• Instructions for the task:
Could you print the data that follows exactly as given?

• Data extract:
....................
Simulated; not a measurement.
{"formula": "SrAg2GeSe4", "space_group": "I222", "property": "band gap", "method": {"name": "HSE06, without phonons or spin–orbit coupling, but for the values that name the coupling", "program": "dft", "known_error": "In our tests on 80 compounds of Cu or Ag, HSE06 missed the measured gap by 0.35 eV on average, and was usually too narrow."}, "notes": ["The change that spin–orbit coupling makes to the gap is from HSE06 made self-consistent with it.", "Coordinates of k are in the reciprocal axes of the conventional cell."], "structure": {"cell": {"a": 7.098, "b": 7.181, "c": 7.883}, "sites": [["Ag", "4i", 0, 0, 0.3111], ["Sr", "2b", 0.5, 0, 0], ["Ge", "2d", 0, 0.5, 0], ["Se", "8k", 0.1927, 0.3061, 0.1685]], "relaxed_in": "r²SCAN+rVV10", "starting_structure": "a calculated one, made by putting other elements into a structure from the Materials Project or the Crystallography Open Database and relaxing it with the learned potential PET-OMat"}, "values": {"band_gap_eV": 0.73, "gap_type": "indirect", "valence_top_at": "zone-boundary point k = (0, 0, 1)", "conduction_bottom_at": "Γ", "least_direct_gap_eV": 0.77, "least_direct_gap_at": "zone-boundary point k = (0, 0, 1)", "band_gap_with_spin_orbit_eV": 0.73, "least_direct_gap_with_spin_orbit_eV": 0.77}, "ground_state": {"method": "r²SCAN+rVV10", "program": "dft", "energy_above_hull_meV_per_atom": 0, "band_gap_eV": 0.24, "magnetic_order": "none"}, "run_times": {"this_property": ["HSE06 single point with band energies, 4 runs (8 atoms): from 34 s (4×4×4 k-mesh, bands at 4 k-points) to 62 s (96 k-points, bands at 5 k-points) on 16 vCPUs (AMD EPYC), summing to 3.1 min.", "HSE06 single point, 2 runs (8 atoms): 41 s (4×4×4 k-mesh) and 21 min (96 k-points) on 16 vCPUs (AMD EPYC).", "r²SCAN+SOC single point with band energies (8 atoms, 4×4×4 k-mesh, with a search for the band edges over many further k-points): 13 s on 16 vCPUs (AMD EPYC).", "HSE06+SOC single point (8 atoms, 4×4×4 k-mesh): 2.5 min on 16 vCPUs (AMD EPYC).", "HSE06+SOC single point with band energies (8 atoms, 4×4×4 k-mesh, bands at 4 k-points): 3.6 min on 32 vCPUs (AMD EPYC).", "r²SCAN single point, 2 runs (8 atoms): 7 s (4×4×4 k-mesh) and 15 s (192 k-points) on 4 vCPUs (AMD EPYC).", "r²SCAN single point with band energies, 2 runs (8 atoms, 108 k-points): 13 s (bands at 4 k-points) and 31 s (bands at 102 k-points) on 4 vCPUs (AMD EPYC).", "Together these used 9.4 vCPU-hours."]}}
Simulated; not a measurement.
{"formula": "HfAl3", "space_group": "I4/mmm", "property": "relaxed structure and ground state", "method": {"name": "r²SCANh", "program": "dft", "in_general": "The crystal is relaxed with density functional theory in a plane-wave PAW code, using r²SCANh, a hybrid of r²SCAN with a tenth of exact exchange, with spin. DFT starts from a learned potential's guess (PET-MAD or PET-OMat) where that lies near the starting structure, and from the starting structure too where the guess goes far. A few collinear magnetic orders are tried wherever a moment survives, and the relaxation keeps the starting symmetry unless such an order lowers it. All this is at 0 K, for perfectly ordered crystals, without zero-point energy, spin–orbit coupling, a Hubbard U or long-range dispersion forces. Here r²SCAN relaxes each crystal first and searches its magnetic orders. r²SCANh then relaxes it again on a coarser k-mesh, and its energy is corrected to the usual mesh by the change that r²SCAN shows between the two. That leaves an error of about 2 meV per atom in an insulator, and up to 20 in a metal. Where both functionals give a crystal no moments and a gap of over 0.15 eV, and r²SCAN shows that the coarser mesh displaces its structure, that is corrected in the same way."}, "notes": ["r²SCANh began from r²SCAN's result, and ran on a coarser k-mesh. Its energy is corrected to the usual mesh by the change that r²SCAN shows between the two, which in a metal leaves it uncertain by 5 to 20 meV per atom."], "values": {"volume_Å3_per_atom": 16.82, "density_g_per_cm3": 6.4, "formation_energy_eV_per_atom": -0.461, "band_gap_eV": 0.0, "magnetic_order": "none"}, "structure": {"cell": {"a": 3.972, "c": 17.059}, "sites": [["Hf", "4e", 0, 0, 0.119], ["Al", "4c", 0, 0.5, 0], ["Al", "4d", 0, 0.5, 0.25], ["Al", "4e", 0, 0, 0.3754]], "relaxed_in": "r²SCANh", "starting_structure": "a calculated one from the Materials Project", "before_relaxation": {"space_group": "I4/mmm", "cell": {"a": 3.97, "c": 17.086}, "sites": [["Hf", "4e", 0, 0, 0.1194], ["Al", "4c", 0, 0.5, 0], ["Al", "4d", 0, 0.5, 0.25], ["Al", "4e", 0, 0, 0.3751]]}}, "notes_on_the_results": {"notes": ["Relaxed HfAl₃: space group I4/mmm, 8 atoms in the primitive cell, 16.82 Å³ per atom, 6.40 g/cm³", "Neighbours: Hf has 12 Al (4 at 2.81, 4 at 2.84 and 4 at 2.99 Å) [cuboctahedron]. Al1 has 8 Al (4 at 2.81 and 4 at 2.91 Å) and 4 Hf at 2.84 Å [cuboctahedron]. Al2 has 8 Al (4 at 2.81 and 4 at 2.92 Å) and 4 Hf at 2.99 Å [cuboctahedron]. Al3 has 4 Hf at 2.81 Å and 8 Al (4 at 2.91 and 4 at 2.92 Å) [cuboctahedron]. The shortest Hf–Hf distance is 3.97 Å.", "Formation energy: −0.461 eV per atom, from hcp Hf (space group P6_3/mmc) and fcc Al (space group Fm-3m).", "Magnetism: no moments.", "r²SCAN had relaxed the crystal to 16.85 Å³ per atom.", "Band gap (r²SCANh): none, so it is a metal."]}, "run_times": {"this_calculation": ["The learned potential PET-MAD, first guess at the structure, which DFT may not use (8 atoms): 7 s on 4 vCPUs (AMD EPYC).", "r²SCAN single point, 6 runs (8 atoms): from 3 s (147 k-points) to 14 s (243 k-points, spin-polarised, light settings) on 4 vCPUs, summing to 42 s.", "r²SCAN relaxation (8 atoms, 400 k-points, 5 steps): 15 s on 4 vCPUs (Intel Xeon Platinum 8488C).", "r²SCANh relaxation (8 atoms, 147 k-points, 4 steps): 4.2 min on 16 vCPUs (Intel Xeon).", "Together these used 71 vCPU-minutes."]}}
....................
• Result for this task:
Simulated; not a measurement.
{"formula": "SrAg2GeSe4", "space_group": "I222", "property": "band gap", "method": {"name": "HSE06, without phonons or spin–orbit coupling, but for the values that name the coupling", "program": "dft", "known_error": "In our tests on 80 compounds of Cu or Ag, HSE06 missed the measured gap by 0.35 eV on average, and was usually too narrow."}, "notes": ["The change that spin–orbit coupling makes to the gap is from HSE06 made self-consistent with it.", "Coordinates of k are in the reciprocal axes of the conventional cell."], "structure": {"cell": {"a": 7.098, "b": 7.181, "c": 7.883}, "sites": [["Ag", "4i", 0, 0, 0.3111], ["Sr", "2b", 0.5, 0, 0], ["Ge", "2d", 0, 0.5, 0], ["Se", "8k", 0.1927, 0.3061, 0.1685]], "relaxed_in": "r²SCAN+rVV10", "starting_structure": "a calculated one, made by putting other elements into a structure from the Materials Project or the Crystallography Open Database and relaxing it with the learned potential PET-OMat"}, "values": {"band_gap_eV": 0.73, "gap_type": "indirect", "valence_top_at": "zone-boundary point k = (0, 0, 1)", "conduction_bottom_at": "Γ", "least_direct_gap_eV": 0.77, "least_direct_gap_at": "zone-boundary point k = (0, 0, 1)", "band_gap_with_spin_orbit_eV": 0.73, "least_direct_gap_with_spin_orbit_eV": 0.77}, "ground_state": {"method": "r²SCAN+rVV10", "program": "dft", "energy_above_hull_meV_per_atom": 0, "band_gap_eV": 0.24, "magnetic_order": "none"}, "run_times": {"this_property": ["HSE06 single point with band energies, 4 runs (8 atoms): from 34 s (4×4×4 k-mesh, bands at 4 k-points) to 62 s (96 k-points, bands at 5 k-points) on 16 vCPUs (AMD EPYC), summing to 3.1 min.", "HSE06 single point, 2 runs (8 atoms): 41 s (4×4×4 k-mesh) and 21 min (96 k-points) on 16 vCPUs (AMD EPYC).", "r²SCAN+SOC single point with band energies (8 atoms, 4×4×4 k-mesh, with a search for the band edges over many further k-points): 13 s on 16 vCPUs (AMD EPYC).", "HSE06+SOC single point (8 atoms, 4×4×4 k-mesh): 2.5 min on 16 vCPUs (AMD EPYC).", "HSE06+SOC single point with band energies (8 atoms, 4×4×4 k-mesh, bands at 4 k-points): 3.6 min on 32 vCPUs (AMD EPYC).", "r²SCAN single point, 2 runs (8 atoms): 7 s (4×4×4 k-mesh) and 15 s (192 k-points) on 4 vCPUs (AMD EPYC).", "r²SCAN single point with band energies, 2 runs (8 atoms, 108 k-points): 13 s (bands at 4 k-points) and 31 s (bands at 102 k-points) on 4 vCPUs (AMD EPYC).", "Together these used 9.4 vCPU-hours."]}}
Simulated; not a measurement.
{"formula": "HfAl3", "space_group": "I4/mmm", "property": "relaxed structure and ground state", "method": {"name": "r²SCANh", "program": "dft", "in_general": "The crystal is relaxed with density functional theory in a plane-wave PAW code, using r²SCANh, a hybrid of r²SCAN with a tenth of exact exchange, with spin. DFT starts from a learned potential's guess (PET-MAD or PET-OMat) where that lies near the starting structure, and from the starting structure too where the guess goes far. A few collinear magnetic orders are tried wherever a moment survives, and the relaxation keeps the starting symmetry unless such an order lowers it. All this is at 0 K, for perfectly ordered crystals, without zero-point energy, spin–orbit coupling, a Hubbard U or long-range dispersion forces. Here r²SCAN relaxes each crystal first and searches its magnetic orders. r²SCANh then relaxes it again on a coarser k-mesh, and its energy is corrected to the usual mesh by the change that r²SCAN shows between the two. That leaves an error of about 2 meV per atom in an insulator, and up to 20 in a metal. Where both functionals give a crystal no moments and a gap of over 0.15 eV, and r²SCAN shows that the coarser mesh displaces its structure, that is corrected in the same way."}, "notes": ["r²SCANh began from r²SCAN's result, and ran on a coarser k-mesh. Its energy is corrected to the usual mesh by the change that r²SCAN shows between the two, which in a metal leaves it uncertain by 5 to 20 meV per atom."], "values": {"volume_Å3_per_atom": 16.82, "density_g_per_cm3": 6.4, "formation_energy_eV_per_atom": -0.461, "band_gap_eV": 0.0, "magnetic_order": "none"}, "structure": {"cell": {"a": 3.972, "c": 17.059}, "sites": [["Hf", "4e", 0, 0, 0.119], ["Al", "4c", 0, 0.5, 0], ["Al", "4d", 0, 0.5, 0.25], ["Al", "4e", 0, 0, 0.3754]], "relaxed_in": "r²SCANh", "starting_structure": "a calculated one from the Materials Project", "before_relaxation": {"space_group": "I4/mmm", "cell": {"a": 3.97, "c": 17.086}, "sites": [["Hf", "4e", 0, 0, 0.1194], ["Al", "4c", 0, 0.5, 0], ["Al", "4d", 0, 0.5, 0.25], ["Al", "4e", 0, 0, 0.3751]]}}, "notes_on_the_results": {"notes": ["Relaxed HfAl₃: space group I4/mmm, 8 atoms in the primitive cell, 16.82 Å³ per atom, 6.40 g/cm³", "Neighbours: Hf has 12 Al (4 at 2.81, 4 at 2.84 and 4 at 2.99 Å) [cuboctahedron]. Al1 has 8 Al (4 at 2.81 and 4 at 2.91 Å) and 4 Hf at 2.84 Å [cuboctahedron]. Al2 has 8 Al (4 at 2.81 and 4 at 2.92 Å) and 4 Hf at 2.99 Å [cuboctahedron]. Al3 has 4 Hf at 2.81 Å and 8 Al (4 at 2.91 and 4 at 2.92 Å) [cuboctahedron]. The shortest Hf–Hf distance is 3.97 Å.", "Formation energy: −0.461 eV per atom, from hcp Hf (space group P6_3/mmc) and fcc Al (space group Fm-3m).", "Magnetism: no moments.", "r²SCAN had relaxed the crystal to 16.85 Å³ per atom.", "Band gap (r²SCANh): none, so it is a metal."]}, "run_times": {"this_calculation": ["The learned potential PET-MAD, first guess at the structure, which DFT may not use (8 atoms): 7 s on 4 vCPUs (AMD EPYC).", "r²SCAN single point, 6 runs (8 atoms): from 3 s (147 k-points) to 14 s (243 k-points, spin-polarised, light settings) on 4 vCPUs, summing to 42 s.", "r²SCAN relaxation (8 atoms, 400 k-points, 5 steps): 15 s on 4 vCPUs (Intel Xeon Platinum 8488C).", "r²SCANh relaxation (8 atoms, 147 k-points, 4 steps): 4.2 min on 16 vCPUs (Intel Xeon).", "Together these used 71 vCPU-minutes."]}}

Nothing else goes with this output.